Check your treatment of the $\frac d{dt}\frac{\partial\mathcal{L}}{\partial\dot x}$ term.

Elvis 123456789

You can avoid the mgl term by defining x2 suitably.
Check your treatment of the $\frac d{dt}\frac{\partial\mathcal{L}}{\partial\dot x}$ term.
Yes i caught my error in taking the derivative. Just to be clear, introducing the "l" for the length of the rope doesnt really affect the answer since it vanishes with the derivative correct?

RomegaPRogRess

Yes i caught my error in taking the derivative. Just to be clear, introducing the "l" for the length of the rope doesnt really affect the answer since it vanishes with the derivative correct?
Yup. Thank you Haruspex-Sama

Elvis 123456789

Yup. Thank you Haruspex-Sama
Ok so the differential equation is d/dt2(x) + (k/2m)x +g/2 = 0

so for the first part of part c, i just plug in A, and A will be a particular solution if it is A = -mg/k ?

Elvis 123456789

ok so rewriting the differential equation as
d/dt2(x) + (k/2m)x= -g/2 plugging in A for the particular solution gives A = -mg/k

the homogeneous solution will look like

xh = Bcos(wt + φ)

so the general solution is

x = Bcos(wt + φ) + A

the velocity will be

x-dot = -B*w*sin(wt + φ)

for t = 0

Bcos(φ) + A = 0 and -B*w*sin(φ) = 0 for this to happen φ must be zero

then B = -A

that means that the solution is x = A[ 1 - cos(wt) ] and w2 = k/2m

does this look correct?

Correct.

→ What to produce: Based on the forum thread about the rope and its differential equation, decide whether each statement agrees with the thread, giving yes or no and quoting the deciding words: (a) A suitable definition of x2 makes it possible to avoid the mgl term. (b) The letter "l" is introduced for the mass of the rope. (c) To meet the two conditions for t = 0, φ must be zero.

→ Information given:
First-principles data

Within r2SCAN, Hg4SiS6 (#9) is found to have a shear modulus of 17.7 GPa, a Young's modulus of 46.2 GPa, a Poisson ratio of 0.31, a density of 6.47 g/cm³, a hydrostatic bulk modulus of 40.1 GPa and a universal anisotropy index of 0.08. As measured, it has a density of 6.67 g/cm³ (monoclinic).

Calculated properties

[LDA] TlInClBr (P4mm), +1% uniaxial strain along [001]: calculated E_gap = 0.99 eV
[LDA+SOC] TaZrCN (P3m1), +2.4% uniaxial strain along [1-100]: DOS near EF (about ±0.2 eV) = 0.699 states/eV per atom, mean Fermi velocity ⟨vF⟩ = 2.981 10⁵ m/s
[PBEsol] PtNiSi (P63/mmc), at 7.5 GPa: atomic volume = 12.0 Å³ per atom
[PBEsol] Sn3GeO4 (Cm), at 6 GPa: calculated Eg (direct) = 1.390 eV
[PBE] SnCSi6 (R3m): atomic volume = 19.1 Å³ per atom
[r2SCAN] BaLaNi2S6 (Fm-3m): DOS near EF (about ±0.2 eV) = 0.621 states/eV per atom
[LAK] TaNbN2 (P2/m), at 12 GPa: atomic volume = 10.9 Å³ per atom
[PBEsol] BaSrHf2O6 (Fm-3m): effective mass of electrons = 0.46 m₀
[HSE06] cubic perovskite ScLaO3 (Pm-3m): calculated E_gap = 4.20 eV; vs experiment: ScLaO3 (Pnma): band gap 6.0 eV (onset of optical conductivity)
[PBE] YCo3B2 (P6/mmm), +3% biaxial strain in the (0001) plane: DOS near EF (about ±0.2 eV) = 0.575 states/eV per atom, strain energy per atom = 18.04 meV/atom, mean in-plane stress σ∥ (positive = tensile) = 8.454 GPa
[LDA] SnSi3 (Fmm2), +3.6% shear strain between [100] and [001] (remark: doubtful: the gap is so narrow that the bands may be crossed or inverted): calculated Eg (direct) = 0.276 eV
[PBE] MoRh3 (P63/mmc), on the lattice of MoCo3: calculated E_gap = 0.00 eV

...

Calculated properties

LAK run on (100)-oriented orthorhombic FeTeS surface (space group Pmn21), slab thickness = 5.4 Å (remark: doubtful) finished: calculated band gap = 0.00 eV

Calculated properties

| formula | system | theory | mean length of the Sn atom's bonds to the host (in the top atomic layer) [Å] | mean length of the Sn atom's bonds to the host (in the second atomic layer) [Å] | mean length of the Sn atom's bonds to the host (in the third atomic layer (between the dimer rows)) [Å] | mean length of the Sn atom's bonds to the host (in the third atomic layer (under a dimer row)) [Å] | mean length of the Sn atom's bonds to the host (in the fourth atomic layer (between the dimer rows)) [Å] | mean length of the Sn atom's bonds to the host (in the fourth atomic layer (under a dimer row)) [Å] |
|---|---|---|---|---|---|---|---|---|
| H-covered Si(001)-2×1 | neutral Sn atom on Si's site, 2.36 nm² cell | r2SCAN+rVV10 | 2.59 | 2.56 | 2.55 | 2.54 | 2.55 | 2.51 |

→ Response for this exercise:
(a) Yes: "You can avoid the mgl term by defining x2 suitably."
(b) No: "introducing the "l" for the length of the rope"
(c) Yes: "for this to happen φ must be zero"